Searching for Solutions in the Shadow of Tragedy
In the shadow of Amy Joyner-Francis’ death last week, there have been countless posts on social media, all searching for the right thing to say. What can we possibly say to explain this? Can anyone’s words serve as a balm for the pain? As the father of a sixteen-year-old, I doubt any words can do either.
That said, as the head of a nonprofit looking to make a difference in our schools, the unspeakable tragedy pushed me to think even harder about what we can do to help prevent this from happening again in the future. What are the underlying issues that led to the events at Howard High School last Thursday morning?
As I look at our work in Delaware, I think our state has made tremendous—and necessary—strides. We’ve seen concrete gains in early childhood education, clearer and expansive college and career options for young people after high school, and thousands more are accessing college.
But the net K-12 gains between those two poles has been patchy. Every year, pockets of schools or districts make clear gains above the norm, but as a state, we have yet to break the link between where a child lives, their race, and their academic performance. And while we have held our own on national measures, we have not yet created the separation from the national average that we aspire to—and I believe we can attain.
Do I still support the push for higher standards and measures to determine how each of our children is doing against those standards? Yes. Delawareans should be proud of the policy work that’s been done to raise student expectations, improve teacher efficacy, early learning, and college and career access.
But as an old friend, Paul Reville, former business leader, Secretary of Education in Massachusetts, now Harvard professor, puts it: The “engine” for education may just be too small to do the job. Massachusetts is arguably the highest performing state in the country and Paul has been a champion of the standards-based reform efforts there for more than two decades, but his point is that traditional public schooling only addresses about 20 percent of a child’s time and we need to think more creatively about how to broaden the supports outside of the schoolhouse and how we better use technology to meet young people where they are.
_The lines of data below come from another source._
{"compound": "triclinic Hf2ON2", "space_group": "P1, #1", "method": "DFT-r2SCAN", "electron mass (at 9° from [110]) [m_e]": 0.60, "electron mass (at 22° from the normal to the ab plane) [m_e]": 0.72, "electron mass (at 23° from [1−10]) [m_e]": 0.79}
{"compound": "orthorhombic Sc3Ag2Ga3", "space_group": "Cmcm, #63", "method": "DFT-r2SCAN", "plasma frequency [eV]": 3.10, "rms Fermi velocity [×10⁵ m/s]": 3.52, "resistivity times mean free path [×10⁻¹⁶ Ω m²]": 19.8, "lowest plasma frequency [eV]": 3.02, "highest plasma frequency [eV]": 3.14, "resistivity times mean free path along best axis [×10⁻¹⁶ Ω m²]": 17.9}
{"compound": "monoclinic BiCu2RuO6", "space_group": "C2/c, #15", "method": "DFT-r2SCAN", "sizes of spin moments (with spin-orbit coupling, Cu) [μB]": 0.47, "sizes of spin moments (with spin-orbit coupling, Ru) [μB]": 1.29, "net spin moment (with spin-orbit coupling) [μB per formula unit]": 0.99}
{"compound": "triclinic Ca2Fe22O33", "space_group": "P1, #1", "method": "r²SCAN+U", "hole mass (at 4° from [1−10]) [m_e]": 4.7}
{"compound": "Cu2MnSnTe3S", "space_group": "Cm", "method": "r²SCAN+rVV10", "sizes of spin moments (with spin-orbit coupling, Mn) [μB]": 4.12}
{"compound": "triclinic C8H7Cl2N3S", "space_group": "P-1, #2", "method": "r²SCAN+rVV10", "electron mass (at 10° from [10−1]) [m_e]": 2.8, "electron mass (at 18° from [111]) [m_e]": 2.9, "electron mass (at 15° from b) [m_e]": 6.5}
{"compound": "rhombohedral TiZn3Ga3", "space_group": "R-3m, #166", "method": "DFT-r2SCAN", "interband ε2 (0.5 eV)": 31, "interband ε2 (0.75 eV)": 42, "interband ε2 (1 eV)": 35, "interband ε2 (1.25 eV)": 24, "interband ε2 (1.5 eV)": 19, "interband ε2 (2 eV)": 25}
{"compound": "MgTiSn(PO4)3", "space_group": "R3c", "method": "r²SCAN+U", "hole mass (along c) [m_e]": 40}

Computed values

* iron disilicide (FeSi2) (Fm-3m): HISS calculated band gap Eg 0.00 eV; vs experiment: FeSi2 (β, Cmce): band gap = 0.87 eV (pseudo-direct, approximate)
* PdPt5B2 (Immm): DFT (PBEsol) calculated band gap Eg 0.00 eV
* CrFePt6 (P4/mmm): WC calculated band gap Eg 0.00 eV
* Ta3Co3Al2 (R32): N12 calculated band gap Eg 0.00 eV
* CaAgAsS4 (I-4), I-4 order with 78% unlike pairs: B1WC (remark: doubtful: the cells may differ in a second way, such as a distortion that only some of them made, so their differences needn't come from the stated change) calculated band gap Eg 2.24 eV
* α-molybdenum(VI) oxide (Pnma), (010) biaxial strain, ε = +0.8%: rev-vdW-DF2 calculated band gap Eg 1.90 eV; vs experiment: unstrained MoO3 (Pnma): band gap = 2.9 eV
* HfTa4W5 (P4/mmm), +2.4% shear, axes [100] and [001]: MS-B86bl calculated band gap Eg 0.00 eV
* RuIn2 (I4/mcm), constrained to the RuSn2 lattice: HSE06 hybrid DFT calculated band gap Eg 0.00 eV
* V4ZnC2As (P-6m2), -0.75% [11-20] uniaxial strain: PBEsol+DMFT calculated band gap Eg 0.00 eV
* Ruddlesden-Popper Sr2TiO4 (I4/mmm): DFT (PBEsol) calculated band gap Eg 1.97 eV; vs experiment: band gap = 3.33 eV (Ruddlesden-Popper n=1 layered perovskite, tetragonal, powder, UV-Vis diffuse reflectance)
* Ca2BiTaO6 (Fm-3m): r2SCAN meta-GGA calculated band gap Eg 2.30 eV
* Ca2Ni2Cu (Immm): WC calculated band gap Eg 0.00 eV
* KReBr6 (R-3): r2SCAN meta-GGA calculated band gap Eg 0.00 eV
* ordered Cd0.5Zn0.5Se0.5Te0.5 (R3m): HSE06 hybrid DFT calculated band gap Eg 0.81 eV
* Na2ScInCl6 (R3), ε = +2.25% along [1-100], all other strain components zero: HSEsol calculated band gap Eg 3.72 eV
* ordered MoS0.5SeTe0.5 (P3m1), (0001) biaxial strain, ε = +2%: rev-vdW-DF2 calculated band gap Eg 0.20 eV
* ordered Mg0.5Hg0.25Zn0.25S (Cm), (010) biaxial strain, ε = +1.5%: DFT (PBEsol) calculated band gap Eg 1.21 eV
* C18H10Cl2O2S2 (P-1), P = 2 GPa: DD-RSH-CAM calculated band gap Eg 2.78 eV; vs experiment: C18H10Cl2O2S2 (P-1) at ambient pressure: optical gap = 2.08 eV (295 K, optical spectroscopy)
* Ni2Cu3 (Immm), -1% biaxial strain in the (100) plane: r2SCAN meta-GGA calculated band gap Eg 0.00 eV
* C2H6Zn (P21/c), P = 1 GPa: HSE06+D3(BJ) calculated band gap Eg 5.53 eV
* Cd4Co (Ibam): HSE06 hybrid DFT calculated band gap Eg 0.00 eV
* C4H2N10O7 (Pc), P = 1.5 GPa: DD-PBE0 calculated band gap Eg 4.30 eV
* CaHgAl4Ge2 (R-3m): r2SCAN meta-GGA calculated band gap Eg 0.00 eV
* Pb3CdSe4 (P4/mmm), (100) biaxial strain, ε = -1%: HSE06 hybrid DFT calculated band gap Eg 0.38 eV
Crystal, Symmetry, Functional, Most intense Raman peak [1/cm], Percentage of the total Raman spectral area in the strongest line, Raman efficiency dS/dΩ of the most intense line [×10⁻⁹ per cm per sr], Raman efficiency summed over all modes [×10⁻⁹ per cm per sr], Mean optical dielectric constant
monoclinic Pb2(SeO4)F2, C2/c, r2SCAN, 839, 25, 230, 910, 3.76
3R-LaCuO2, -, r2SCAN, 302, 91, 310, 350, 4.57
melilite-type Ba2MgSi2O7, -, r2SCAN, 888, 25, 21, 81, 2.82
As2SO6, P21212, r2SCAN+rVV10 and r2SCAN, 258, 22, 220, 1000, 3.28
rhombohedral ZrTa(PO4)3, R3c, r2SCAN, 987, 11, 39, 350, 2.97
CaZn3F8, Cm, r2SCAN, 97, 20, 5.5, 27, 2.24
tetragonal CdZnTe2 (cadmium zinc telluride), P-4m2, r2SCAN+rVV10 and r2SCAN, 138, 66, 120, 180, 7.69
orthorhombic IOF3, P212121, r2SCAN+rVV10 and r2SCAN, 601, 22, 400, 1800, 2.96
tetragonal AgMgAsO4, I-4, r2SCAN, 849, 47, 140, 290, 2.86
tetragonal Cd2SnGeP4, I-4, r2SCAN, 302, 52, 4700, 9100, 10.78
CdIn4P4Se, R3m, r2SCAN+rVV10 and r2SCAN, 301, 29, 720, 2500, 9.11
monoclinic Cu2ZnSiSe3S, Cm, r2SCAN, 263, 39, 4000, 10000, 7.90
monoclinic Hf2Se3S3, Pm, r2SCAN+rVV10 and r2SCAN, 410, 44, 9300, 21000, 7.69
orthorhombic SnGeO4, Cmmm, r2SCAN, 655, 61, 54, 90, 4.14
Al2BiAs, I-42d, r2SCAN+rVV10 and r2SCAN, 303, 42, 5500, 13000, 11.08
tetragonal Li8N2Se, I41md, r2SCAN, 596, 20, 200, 1000, 4.97
irarsite (IrAsS), P213, r2SCAN, 130, 33, 820, 2500, 13.83
tetragonal Zn2GeSe4, I-42m, r2SCAN, 207, 42, 2500, 6000, 6.70
Zr3Pd4Sb4, I-42m, r2SCAN, 202, 20, 2300, 11000, 17.10
Ag3AuS2, R32, r2SCAN, 55, 55, 4900, 8900, 7.42
Ba2Mg2B2TeO10, Cmce, r2SCAN, 672, 55, 170, 300, 3.24
tetragonal AgInSiSe4, I-4, r2SCAN+rVV10 and r2SCAN, 134, 33, 3000, 8900, 7.10
orthorhombic Zn2BeO3 (zinc beryllium oxide), Imm2, r2SCAN, 608, 46, 46, 100, 3.77
BaAu2O4, I41/a, r2SCAN, 482, 57, 740, 1300, 5.84
Cs2CdV2O6Cl2, Cm, r2SCAN, 950, 23, 120, 490, 3.19
monoclinic HfTiS6 (hafnium titanium sulfide), Pm, r2SCAN+rVV10 and r2SCAN, 74, 19, 3700, 20000, 8.14
triclinic NaClO4·2H2O, P-1, r2SCAN+rVV10 and r2SCAN, 944, 27, 66, 240, 2.09
triclinic Ti3TeO8, P1, r2SCAN, 712, 20, 140, 670, 3.52
rhombohedral Mg2P2Se6, R-3, r2SCAN+rVV10 and r2SCAN, 221, 45, 3500, 7700, 6.04
monoclinic TlBSe3, Cc, r2SCAN, 263, 61, 6300, 10000, 7.19
orthorhombic Nb2Te3O11, P21212, r2SCAN, 681, 31, 1100, 3500, 4.49
melilite-type Sm2Be2GeO7, -, r2SCAN, 835, 32, 61, 190, 3.60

Simulation summary

| Compound | Space group | Case | experiment | Theory | Remark | Cell volume per atom [Å^3/atom] |
|---|---|---|---|---|---|---|
| Sr2LaTaO6 | R-3 | - | - | HSE06 | - | 15 |
| AgCd2AlSe4 | P1 | P1 order with 54% unlike pairs | - | PET-OMat-S (machine-learned potential) | - | 28 |
| Ge4Si7C | P3m1 | -1.5% (0001) biaxial strain | - | HISS | - | 19 |
| Si2CP4 | Aea2 | - | - | r2SCAN | - | 21 |
| La3RuGa2Zn3 | P-62m | - | - | SOGGA | - | 21 |
| La2MnZnAs2S2 | P-4m2 | +1% (100) biaxial strain | - | PBEsol | - | 22 |
| C10H8Br2F2N2Pt | P-1 | at p = 0.5 GPa | - | PET-MAD-S 1.6+D3(BJ) (machine-learned potential) | - | 12 |
| strontium orthovanadate (Sr3V2O8) | R-3m | +3% (0001) biaxial strain | unstrained Sr3V2O8 (R-3m): volume = 14.10 Å³/atom (diffraction) | HSE06 | - | 15 |
| KBa2PtO6 | P4/mmm | - | - | SevenNet-0 (machine-learned potential) | - | 16 |
| CSi5 | R32 | - | - | PET-OMat-S (machine-learned potential) | - | 16 |
| Rh2CoAl4 | P4/mmm | - | - | HSE06 | - | 14 |
| Ni2Mn | P-3m1 | - | - | LDA | not the ground state | 10 |
| RbIBr6 | R-3m | - | - | LAK | doubtful: it relaxed to a cell whose proportions differ from the given one's by over 8% | 39 |
| PdCuPSeS | Cmc21 | - | - | r2SCAN | - | 18 |
| Li3YBi2 | P-3m1 | - | - | r2SCAN | - | 23 |
| AgCuGa2Te3Se | Pc | - | - | PBEsol | - | 27 |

That is: What we’ve done to date has been necessary, but woefully insufficient in addressing the broader set of challenges facing a growing number of young people. (A deeper national analysis of this global challenge can be found here.)
This sentiment is shared by another person I respect and appreciate—Harriet Sanford, the president of the NEA Foundation, who echoed Reville’s assertion that we need to look at the baseline issues of health and safety that often overshadow a young person’s ability to focus on algebra.
This is a long way of saying we all need to own some part of what happened at Howard last Thursday morning. We all have some soul searching to do. The world of education can be very polarizing. My hope is that this tragedy helps this community come together around solutions.
Thoughts and prayers to the family and friends of Ms. Joyner-Francis, and to the Howard High School community.